EXCERPT PROVIDED
- Opening Delimiter -
This project can be found on GitHub here.
- GitHub for:
Continuous-Integration/Continuous-Deployment (CI/CD)- HTTP API Replication
- Important Project Documents
- Microsoft Entra ID with:
- Azure Default Directory application for
Service Principal
- Azure Default Directory application for
- Azure Key Vault for:
Service Principal- Storing other secrets, passwords and credentials
- Azure SQL Database with Azure SQL Server
- Microsoft SQL Server with:
- Microsoft SQL Server Management Studio
- Microsoft SQL Server Configuration Manager
- ANSI SQL
- DBeaver for the
ER Diagram - Microsoft Integration Runtime
- Windows Firewall
- Azure Data Lake Gen2 Storage Account
- Azure Data Factory
- Azure Databricks with
- PySpark
- Delta Tables
- Azure Synapse Analytics with
Serverless Database Pool- Transact-SQL
This is what the project schematics look like:
This project uses GitHub for Continuous-Integration/Continuous-Deployment (CI/CD) throughout its course. For each major development change, a new dev branch was created, and for final testing, a separate qa branch was used with its own environment setup.
- Closing Delimiter -
WORK INSTRUCTIONS
1. Using the text on the GitHub project and its tools, answer these briefly:
(a) Which tool is listed for the ER Diagram?
(b) What was created for each major development change?
(c) What was the separate qa branch used for?
2. List every tool or service in the text on the GitHub project and its tools whose name begins with "Microsoft".

MATERIAL PROVIDED
- Opening Delimiter -
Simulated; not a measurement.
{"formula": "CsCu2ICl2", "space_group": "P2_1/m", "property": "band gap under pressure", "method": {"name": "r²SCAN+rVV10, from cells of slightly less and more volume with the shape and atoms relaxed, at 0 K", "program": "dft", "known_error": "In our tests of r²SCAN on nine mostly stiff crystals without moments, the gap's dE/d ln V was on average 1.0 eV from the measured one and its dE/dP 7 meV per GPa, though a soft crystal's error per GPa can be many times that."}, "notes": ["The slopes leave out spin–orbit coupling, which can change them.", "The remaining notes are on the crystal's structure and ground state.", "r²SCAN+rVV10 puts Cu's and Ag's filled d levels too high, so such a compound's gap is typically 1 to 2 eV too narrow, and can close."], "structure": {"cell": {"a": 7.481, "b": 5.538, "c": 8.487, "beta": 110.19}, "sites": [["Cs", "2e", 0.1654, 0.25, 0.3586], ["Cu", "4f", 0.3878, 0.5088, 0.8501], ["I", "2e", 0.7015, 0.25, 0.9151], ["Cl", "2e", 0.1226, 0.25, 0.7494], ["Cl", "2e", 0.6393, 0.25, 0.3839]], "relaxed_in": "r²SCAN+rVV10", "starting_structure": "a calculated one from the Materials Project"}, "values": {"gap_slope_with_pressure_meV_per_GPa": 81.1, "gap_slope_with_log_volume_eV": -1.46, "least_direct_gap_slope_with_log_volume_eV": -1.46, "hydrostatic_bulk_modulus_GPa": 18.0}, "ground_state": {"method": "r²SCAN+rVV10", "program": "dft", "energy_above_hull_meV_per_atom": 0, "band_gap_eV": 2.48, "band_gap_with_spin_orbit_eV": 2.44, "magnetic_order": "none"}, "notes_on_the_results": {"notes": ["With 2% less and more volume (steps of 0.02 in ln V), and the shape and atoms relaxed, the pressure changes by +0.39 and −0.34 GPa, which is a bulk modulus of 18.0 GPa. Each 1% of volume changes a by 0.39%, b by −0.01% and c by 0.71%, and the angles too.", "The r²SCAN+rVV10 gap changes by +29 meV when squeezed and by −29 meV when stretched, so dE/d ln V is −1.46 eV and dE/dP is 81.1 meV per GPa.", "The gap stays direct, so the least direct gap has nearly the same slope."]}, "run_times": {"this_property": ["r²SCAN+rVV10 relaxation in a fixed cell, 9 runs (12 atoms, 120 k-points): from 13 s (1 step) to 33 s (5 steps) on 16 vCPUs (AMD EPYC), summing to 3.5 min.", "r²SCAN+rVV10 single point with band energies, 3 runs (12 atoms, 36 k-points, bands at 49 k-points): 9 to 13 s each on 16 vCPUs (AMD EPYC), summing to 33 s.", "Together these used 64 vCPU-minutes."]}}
- Closing Delimiter -
EXERCISE SOLUTIONS
1.
(a) DBeaver
(b) A new dev branch
(c) Final testing

2.
- Microsoft Entra ID
- Microsoft SQL Server
- Microsoft SQL Server Management Studio
- Microsoft SQL Server Configuration Manager
- Microsoft Integration Runtime